Why Traditional Hackathons Fail to Attract Women In Large Numbers
Getting its start in the 1990’s, hackathons began as a way for organizations and companies to brainstorm about various issues through the use of many diverse opinions. Hackathons provide a venue for self-expression and creativity through technology. By engaging in an atmosphere of teamwork and collaboration, those with interest in coding and technology are able to come together around an issue until a solution is found. The solutions will generally take the shape of a new website, mobile app, or robot. Hackathons have taken the idea of brainstorming to a whole new level by bridging the gap between collaboration and competition.
However, women are rarely in attendance at traditional hackathon events.
In order to understand the popularity of hackathon events & the low attendance by women, we have to begin by pinpointing why more women don’t attend hackathons and how the rise in hackathon popularity over the years have been greatly contributed to by the women who do attend and get involved in organizing..
According to common responses, there are several reasons why women tend to stay away from hackathon events.
The first reason is that they don’t like being surrounded by sexism. Women are not a minority, they are 50% of the majority. They have great visions to offer the world of technology but only when being treated as an equal part of the solution. Feeling safe and supported is a higher priority for women and gender non-conforming individuals.
Even though women make up 56% of the general workforce, only 25% of IT jobs held by women and only 5% of tech startups are founded by women.
Second, a lack of confidence. It is not uncommon for a woman to feel like an outsider, (even if she’s an experienced programmer) when standing in a room full of men who might tend towards sexism. These feelings can drive women away from wanting to get involved in the “brogrammer” culture. The third and final reason is a lack of time. Although the pace of the world has sped up over the last decade, women are still doing it all, just with less time in which to do it. When NASA researched the ebb and flow of women attendee’s at their hackathons, they saw that women, “often have family responsibilities and couldn’t just attend a hackathon for fun.”

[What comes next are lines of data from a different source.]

Compound & Space group & Case & Method & Remark & net magnetic moment μ [μ_B/atom] & experiment \\
\hline
cubic tetracobalt nitride (Co$_{4}$N) & Pm$\bar{3}$m & 12 GPa & vdW-DF2 & - & 1.23 & - \\
CoPt7Si2 & I4/mmm & - & PBEsol+SOC & - & 0.27 & - \\
orthorhombic lanthanum cobaltite (LaCoO$_{3}$) & Imma & - & DFT (PBEsol) & - & 0.22 & LaCoO3 (phase not stated): saturation moment per atom = 0.14 μB (film, 10 K, epitaxially strained on LSAT(111)) \\
orthorhombic Pb$_{2}$Co$_{2}$FeMn & Pmc2$_{1}$ & - & MGGAC & - & 1.57 & - \\
PbRhF6 & R-3 & on the lattice of SnRhF6 & r2SCAN meta-GGA & - & 0.12 & - \\
Rb2MnF4 & I4/mmm & - & LDA+U & - & 0.71 & - \\
orthorhombic FeY$_{2}$C & Immm & +1% biaxial strain in (001), no Poisson relaxation & SOGGA & - & 0.21 & - \\
orthorhombic Mn$_{2}$La$_{2}$O$_{5}$ & Pbam & +1.5% shear deformation between [001] and [010] & vdW-DF2 & - & 0.80 & - \\
cubic Ir$_{3}$Fe & Pm$\bar{3}$m & uniaxially strained by -0.8% along [001] & DFT (PBEsol) & - & 0.00 & - \\
tetragonal Pd$_{3}$Co$_{3}$FeMn & P4mm & - & SCAN & - & 1.63 & - \\
MnC₁₈N₅H₁₆O₄ & P1̄, triclinic & +4.5% uniaxial strain along [001] & rVV10 & - & 0.09 & - \\
Cu2MnGeS4 & I-42m & +2% biaxial strain in the (001) plane & rVV10 & - & 0.62 & - \\
trigonal Pt$_{2}$VS$_{6}$ & P$\bar{3}$m1 & - & TPSS & - & 0.12 & - \\
rhombohedral HoLiO$_{2}$ & R$\bar{3}$m & - & r2SCAN meta-GGA & - & 1.00 & - \\
orthorhombic Mn$_{2}$CaO$_{5}$ & Pmmn & uniaxially strained by +3% along [001] & r2SCAN meta-GGA & - & 0.00 & - \\
tetragonal IrCo$_{5}$ & P4/mmm & - & SCAN & - & 1.49 & - \\
Fe3CoSi4 & R3 & +1.2% biaxial strain in the (0001) plane & HSE06 hybrid DFT & - & 0.61 & - \\
trigonal Hg$_{8}$NbMn$_{3}$ & P3m1 & 10 GPa & r2SCAN meta-GGA & - & 0.85 & - \\
tetragonal AuNi$_{6}$Ir & P4/mmm & - & HSE12 & - & 0.85 & - \\
tetragonal Cd$_{4}$Fe$_{5}$Mn & P4/mmm & keeping the MnFe$_{5}$Ga$_{4}$ lattice & r2SCAN meta-GGA & - & 1.24 & - \\
orthorhombic manganese monoboride (MnB) & Cmcm & +1.6% biaxial strain in (010), no Poisson relaxation & vdW-DF2 & - & 0.79 & unstrained MnB (Cmcm): saturation moment per atom = 0.77 μB (10 K, vibrating-sample magnetometry) \\
cubic uranium trialuminide (UAl$_{3}$) & Pm$\bar{3}$m & uniaxially strained by +0.75% along [001] & r2SCAN meta-GGA & not the ground state & 0.68 & - \\
orthorhombic OsF$_{2}$I$_{2}$ & Cmmm & - & r2SCAN+rVV10 & - & 0.00 & - \\
rhombohedral TaCr$_{3}$Cu$_{2}$S$_{8}$ & R$\bar{3}$m & 120° spin structure & HSE06 hybrid DFT & - & 0.00 & - \\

With that being said however, there are plenty of women who have stepped up to the tech plate in order to create better opportunities for the next generation of women in STEM.
Female code initiatives such as Girl Geek, Women Who Code, and Girl Develop It have contributed, not only to the rise of female attendance at hackathons, but also to the social acceptance of the vital role that women play in field of technology. They continue to pave the way for more women to step into their destiny through the use of technology.